Background and analysis:
This incident can be understood as a concentrated cleanup of compliance issues in cross-border securities business in China. Based on the three sources, the regulatory focus is not cross-border M&A activity itself, but compliance problems in broker/platform cross-border securities trading and fund flows. Since all three sources report pressure on the companies’ shares or ADRs, the market reaction suggests investors see the crackdown as a direct operational risk rather than a mere policy statement.
It should be emphasized that the exact form of penalties, whether business suspensions were involved, and the specific scope of impact on each company cannot yet be fully unified based on the provided sources. Therefore, it is appropriate only to say that regulators have stepped up the crackdown and that the relevant brokers/platforms have been affected, rather than drawing more specific legal conclusions.

Three-source summary:

  • Reuters: China announced a massive crackdown on cross-border investment, will punish brokers accused of illegally shifting funds to overseas markets, and shares fell.

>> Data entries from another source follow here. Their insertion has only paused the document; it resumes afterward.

DFT results

Crystal & Symmetry & Case & Functional & Remark & Result \\
\hline
amorphous indium gallium oxide with an atomic In:Ga ratio of 1:2 & - & O atom (bonded to 2 In and 1 Ga; 3.53 Å from the defect) at an O vacancy (charge 0; the missing O was bonded to 4 In; nearest metals In at 1.9 Å, In at 2.1 Å, In at 2.2 Å, Ga at 3.3 Å and In at 3.6 Å) & HSE06 on r2SCAN geometries & such values missed their lab check; a learned potential made the glass & ¹⁷O quadrupole coupling constant (C_Q) 6.13 MHz \\
H at an interstitial site in amorphous In-Ga oxide (In:Ga = 1:1 at. ratio) & - & 180-atom sample no. 2, Fermi level at the conduction band minimum, against ½H2 & r2SCAN & a learned potential made the glass; not checked against measurements & E$_{f}$ at the most stable site (q = +1) -1.21 eV; lowest formation energy over sites at charge -1, considering only hydride configurations at -1 1.05 eV \\
gallium phosphide & F-43m, No. 216 & interstitial Li atom at an intrinsic stacking fault (ISF) on (111), charge +1 & r2SCAN (VASP) & not checked against measurements; uncertain by about 0.005 eV from the potential step across the fault & minimum segregation energy over sites in the planar fault, for the side of the polar fault on which the defect has the lower energy, negative if bound to the fault -0.005 eV; minimum segregation energy over sites near the planar fault, for the side of the polar fault on which the defect has the lower energy, negative if bound to the fault -0.011 eV \\
molybdenum disilicide & I4/mmm, No. 139 & vacancy-mediated migration of Pt, on Si's site, paired with a vacancy of Si & RPBE on r2SCAN geometries & not checked against measurements; may not be converged with the cell's size & binding energy of the solute–vacancy pair (positive values mean binding) 0.29 eV \\
4H-SiC & P63mc & B on Si's site next to interstitial C, 4H polytype, charge +1, Cs symmetry, local vibrational mode: the 3rd highest of 5 & HSE06 at r2SCAN's lattice & - & harmonic frequency 1088 1/cm \\
β-silicon nitride & - & $\mathrm{Si_{N}}$, on the N site with 3 Si neighbours at a mean 1.73 Å, net spin 1 μB at charge +2 and 0 μB at charge +1 & DD-r2SCAN + one-dimensional multiphonon theory with HSE06 coupling & such values missed their lab check badly, and real capture can be far faster & hole capture cross section by direct multiphonon emission at 300 K for the defect in charge state +1 1.5e-21 cm² \\
second transition state in the aqueous cleavage of the Si-Si bond of SiH(SiH3)2-SiH3 (a cluster model of silicon) by HF with H3O⁺ & - & 3 further explicit waters, etchant at 1 mol/L, its parts already together, associative path; at this point: Si-Si breaks and H transfer & B3LYP-D4/C-PCM & - & distance between the central Si and the leaving Si 3.265 Å; absolute value of the imaginary frequency 187 1/cm \\
the reaction Ir(Me-amd)(CO)2(g) + 1/4 O2(g) → Ir(s) + CH3NC(CH3)NCH2(g) + 2 CO(g) + 1/2 H2O(g) & - & Me-amd: N,N'-dimethylacetamidinate & RPBE//rev-vdW-DF2 & this method missed its lab check, putting depositions too far uphill & electronic energy of reaction 1.35 eV; Gibbs free energy of reaction at 200 °C and 1 bar partial pressure of each gas -0.35 eV; Gibbs free energy of reaction at 300 °C and 1 bar partial pressure of each gas -0.66 eV; Gibbs free energy of reaction at 400 °C and 1 bar partial pressure of each gas -0.98 eV \\
Ce-doped tetragonal Hf$_{0.5}$Zr$_{0.5}$O$_{2}$ (P42/nmc) with 18.8% of the cation sites substituted & - & stress-free, one quasi-random Hf13Zr13Ce6O64 cell & r2SCAN & the same calculation in r2SCAN+rVV10 missed its lab check; the tetragonal cell is distorted, and is tetragonal only on average & ε$_{r}$^S (static, mean) 33.2; lowest eigenvalue of the clamped static dielectric tensor 26.5; intermediate principal static dielectric constant (strain-clamped) 33.0; largest principal static ε$_{r}$ at constant strain 40.2 \\
N$_{2}$H$_{4}$* decomposition to NH$_{2}$NH* + H* over Ru(0001) in the presence of coadsorbed ethylcyclopentadienyl (EtCp) at 1.3 nm⁻² & - & 1.59 nm² cell & r2SCAN+rVV10//rev-vdW-DF2 & the same calculation in rev-vdW-DF2 missed its lab check on clean surfaces' barriers & forward activation barrier from the adsorbed reactant 0.94 eV; reverse activation barrier from the separately adsorbed products 1.78 eV \\
B-tantalum pentoxide & - & $\mathrm{Si_{i}}$ & DD-RSH-CAM & a lower state may be missing; this method missed its lab check & (4+/3+) defect level above the top of the valence band 4.56 eV; (4+/3+) defect level below the bottom of the conduction band 1.09 eV \\
amorphous SiO2 with 4.1 OH per nm² & - & reaction O-H* + HfCp2Cl2 → O-Hf(C5H5)2Cl* + HCl (HfCp2Cl2 = dichlorobis(cyclopentadienyl)hafnium) at a full inhibitor layer of (dimethylamino)trimethylsilane (bound by SiMe3(NMe2) + H* → SiC3H9* + C2H7N; 2.8 per nm²), 1.45 nm² cell, gas at 10 Pa & transition-state theory on r2SCAN+rVV10 & not checked against measurements; a higher saddle may lie on the way; one patch of a glass that a learned potential made; the slab has a lower form; with estimated vibrations & log10 of the pre-exponential factor for the reaction from the adsorbed state in s⁻¹ at 250 °C 10.6; log10 of the surface reaction rate constant relative to the adsorbed state, k in s⁻¹, T = 250 °C -19.2 \\
freestanding (011)-oriented ZrO$_{2}$ thin film 8 cation layers thick, cut from the ferroelectric orthorhombic Pca2_1 phase & - & polar axis c, with 3 × (O replaced by 2 F) on each face per 38 Å² cell & r2SCAN+rVV10 & not checked against measurements & ⟨d$_{bond}$⟩ in cation layer 1 from the P+ face 2.073 Å; ⟨d$_{bond}$⟩ in cation layer 2 from the P+ face 2.131 Å; ⟨d$_{bond}$⟩ in cation layer 3 from the P+ face 2.126 Å; ⟨d$_{bond}$⟩ in cation layer 4 from the P+ face 2.131 Å; ⟨d$_{bond}$⟩ in cation layer 5 from the P+ face 2.136 Å; ⟨d$_{bond}$⟩ in cation layer 6 from the P+ face 2.135 Å \\
gas-phase ion-pair formation e⁻ + Ru(PhEt) → Ru⁻ + PhEt⁺ + e⁻ & - & PhEt: ethylbenzene & PBE0-D3(BJ)//ωB97X-D3(BJ) & not checked against measurements; an atom's spin-orbit lowering may be too small & thermodynamic energy threshold E$_{thr}$ at 0 K 9.53 eV \\
elementary step SiF$_{3}$* → SiF$_{2}$* + F* at the Co/Si-terminated (100) surface of CoSi & - & - & rev-vdW-DF2 & - & TS F···Si distance (bond cleavage) 2.22 Å; magnitude of the imaginary vibrational wavenumber at the saddle point, slab kept rigid 133 1/cm; net Bader charge of the adsorbate at the transition state -0.57 e; zero-point energy correction to the forward activation energy -0.04 eV \\
the reaction CH3F* → CH3* + F* on Al/Rh-terminated RhAl(110) & - & - & harmonic transition-state theory on optB88-vdW//rev-vdW-DF2 & the same calculation in rev-vdW-DF2 missed its lab check on barriers & log10(k$_{1}$/s⁻¹), forward step, T = 200 °C 6.7; log10(k$_{1}$/s⁻¹), forward step, T = 300 °C 7.9; log10(k$_{1}$/s⁻¹), forward step, T = 400 °C 8.8; log10 k$_{b}$ (s⁻¹ per site, unit coverages) at 300 °C -2.2; log10 of the reactive sticking probability at 300 °C -4.2 \\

  • SCMP: Regulators targeted Tiger and Futu over illegal cross-border stock trading, and the related ADRs/shares fell after business suspensions.

  • CNA: Regulators will penalize Longbridge and Futu and include them in the crackdown on “illegal” cross-border trading.

Conclusion:
Taken together, the three sources confirm that Chinese regulators have launched or escalated a crackdown on “illegal” cross-border securities/stock trading, with Tiger Brokers, Futu and Longbridge all within the affected scope, and the market has already reacted negatively. Beyond these cross-confirmed facts, details about penalties, business suspensions and specific violation findings differ across the sources and will need further verification from official statements or additional sources.